Frank Bauer, Ring 1979, National Gallery of Australia, Kamberri/Canberra, crafts Board Collection donated by the Australia Council 1982

NGA

Body Adorned – until 14 Feb 2027

This exhibition celebrates the National Gallery’s rich and diverse jewellery collection through an intentionally maximalist display. Bringing together over 370 works by First Nations, Australian, European, American, Asian and Pacific designers, artists and makers, the display honours jewellery as both an artistic mode and a form of personal expression.

 

Canberra Contemporary

DEEP END – 7 February until 12 April 2026

Deep End is an immersive sensory installation by Amy Claire Mills that invites exploration through touch, sight, and sound. The project explores the concept of accessible and adaptive ‘third spaces’.

 

TAS

Install view of Sam Jinks' Mortal Reflections, currently on view at Art Gallery at Royal Park, Launceston.

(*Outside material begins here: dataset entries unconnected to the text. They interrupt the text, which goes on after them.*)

Calculated properties

We ran r2SCAN meta-GGA on Pd8SnGe2 (Immm) and found that its shortest Pd–Ge bond length is 2.53 angstrom and its shortest Pd–Sn bond length is 2.69 angstrom.
We ran r2SCAN meta-GGA on tetragonal NiCuZn<sub>2</sub> (P4/mmm) and found that its elastic stiffness C11 is 207 GPa, its elastic stiffness C12 is 96.8 GPa, its elastic stiffness C13 is 144 GPa, its elastic stiffness C33 is 157 GPa, its elastic stiffness C44 is 101 GPa and its elastic stiffness C66 is 52.3 GPa.
When Y2AuSn (Amm2) is calculated with r2SCAN meta-GGA, the Y 4d orbital occupancy per atom is 2.0, the centre of gravity of the occupied Y 4d states with respect to the Fermi energy is -2.17 eV, the Au 5d orbital occupancy per atom is 9.5, the centre of gravity of the occupied Au 5d states with respect to the Fermi energy is -5.00 eV, the Sn 5s orbital occupancy per atom is 1.4 and the centre of gravity of the occupied Sn 5s states with respect to the Fermi energy is -7.64 eV.
We ran r2SCAN meta-GGA on the 99Ru Mössbauer spectrum of orthorhombic ScVRu (Cmcm) and found that its isomer shift (IS) at the Ru site relative to Ru metal is 0.04 mm/s, its Mössbauer quadrupole coupling of ruthenium is -0.19 mm/s, its principal EFG component V<sub>zz</sub> at the Ru site is -2.46 ×10²¹ V/m² and its η of the EFG at Ru is 0.32.
When monoclinic Ca<sub>4</sub>PAt<sub>5</sub> (C2/m) is calculated with r2SCAN+rVV10, the P 3p orbital occupancy per atom is 5.0, the mean energy of the filled phosphorus 3p states measured from the valence band edge is -0.54 eV, the At 6p orbital occupancy per atom is 5.7 and the mean energy of the filled astatine 6p states measured from the valence band edge is -2.03 eV.
We ran r2SCAN+rVV10 shifted to the HSE06 gap on TaPNCl7 (P21/c) and found that its refractive index extrapolated to infinite wavelength is 1.89, its ε<sub>inf</sub> is 3.59, its refractive index at 589 nm is 1.95, its optical birefringence (λ → ∞) is 0.022, its birefringence Δn at 589 nm is 0.027 and its reciprocal dispersive power is 22.
When BaSrPt10 (Pmmm) is calculated with r2SCAN meta-GGA, the unscreened plasma energy of the conduction electrons is 4.54 eV, the minimum unscreened plasma energy over polarizations is 4.20 eV, the energy of the lowest plasmon mode is 22.60 eV, the −ε<sub>1</sub>/ε<sub>2</sub> at 633 nm is 0.31, the solar absorptance of an opaque sample is 34 % and the VLT (10 nm film) is 20 %.
We ran HSE06 hybrid DFT on monoclinic C<sub>16</sub>H<sub>6</sub>S<sub>6</sub> (C2/c) and found that its calculated E<sub>g</sub>^dir is 2.31 eV and its bandgap calculated with spin–orbit coupling (SOC) is 2.06 eV.
When Ba3ZnRu2O9 (P63/mmc) is calculated with HSE06 hybrid DFT, the calculated bandgap energy is 2.71 eV.
When orthorhombic Sc<sub>5</sub>MoRu<sub>6</sub> (Immm) is calculated with r2SCAN meta-GGA, the DOS at E<sub>F</sub> is 0.45 per eV per atom.
We ran r2SCAN meta-GGA on hexagonal Ni<sub>4</sub>AlAs<sub>3</sub> (P-6m2) and found that its Ni 3d projected DOS at the Fermi level (states/eV per Ni atom) is 0.71, its Al 3p projected DOS at the Fermi level (states/eV per Al atom) is 0.21, its As 4s projected DOS at the Fermi level (states/eV per As atom) is 0.065 and its As 4p projected DOS at the Fermi level (states/eV per As atom) is 0.44.
We ran r2SCAN meta-GGA on cubic YRhCu<sub>4</sub> (F-43m) and found that its principal EFG component V<sub>zz</sub> at the Y site is 0.00 ×10²¹ V/m², its principal EFG component V<sub>zz</sub> at the Rh site is 0.00 ×10²¹ V/m², its principal EFG component V<sub>zz</sub> at the Cu site is -1.61 ×10²¹ V/m², its η of the EFG at Cu is 0.00, its magnitude of the Cu quadrupole coupling constant is 8.55 MHz and its Cu NQR frequency ν<sub>NQR</sub> (highest line) is 4.27 MHz.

Tasmanian Museum and Art Gallery

Restoring the Past – 6 February until 31 May 2026

This captivating exhibition offers a rare behind-the-scenes look at the conservation of three remarkable 19th-century paintings and their ornate frames, revealing the delicate balance between science, artistry, and storytelling. Made possible through the support of the Keith Clarke Foundation, it invites visitors to explore the hidden layers of Tasmania’s artistic heritage.

 

Dada Muse

Dante's Divine Comedy – ongoing

A complete suite of 100 authentic water-colour works on paper by Salvador Dali, based on Dante Alighieri's literary classic of the same name. Over 3500 woodblock carvings are said to have been used in the printing process.

 

Art Gallery at Royal Park

Mortal Reflections – until 31 May 2026

Marking the first major exhibition in Tasmania by Sam Jinks, this is a rare opportunity for audiences to encounter a collection of sculptures not typically accessible to the public. QVMAG has transformed the entire upper level of its Royal Park site, where magical figures are held forever suspended within the uncanny realms of Jinks’ sculpted hyperrealism.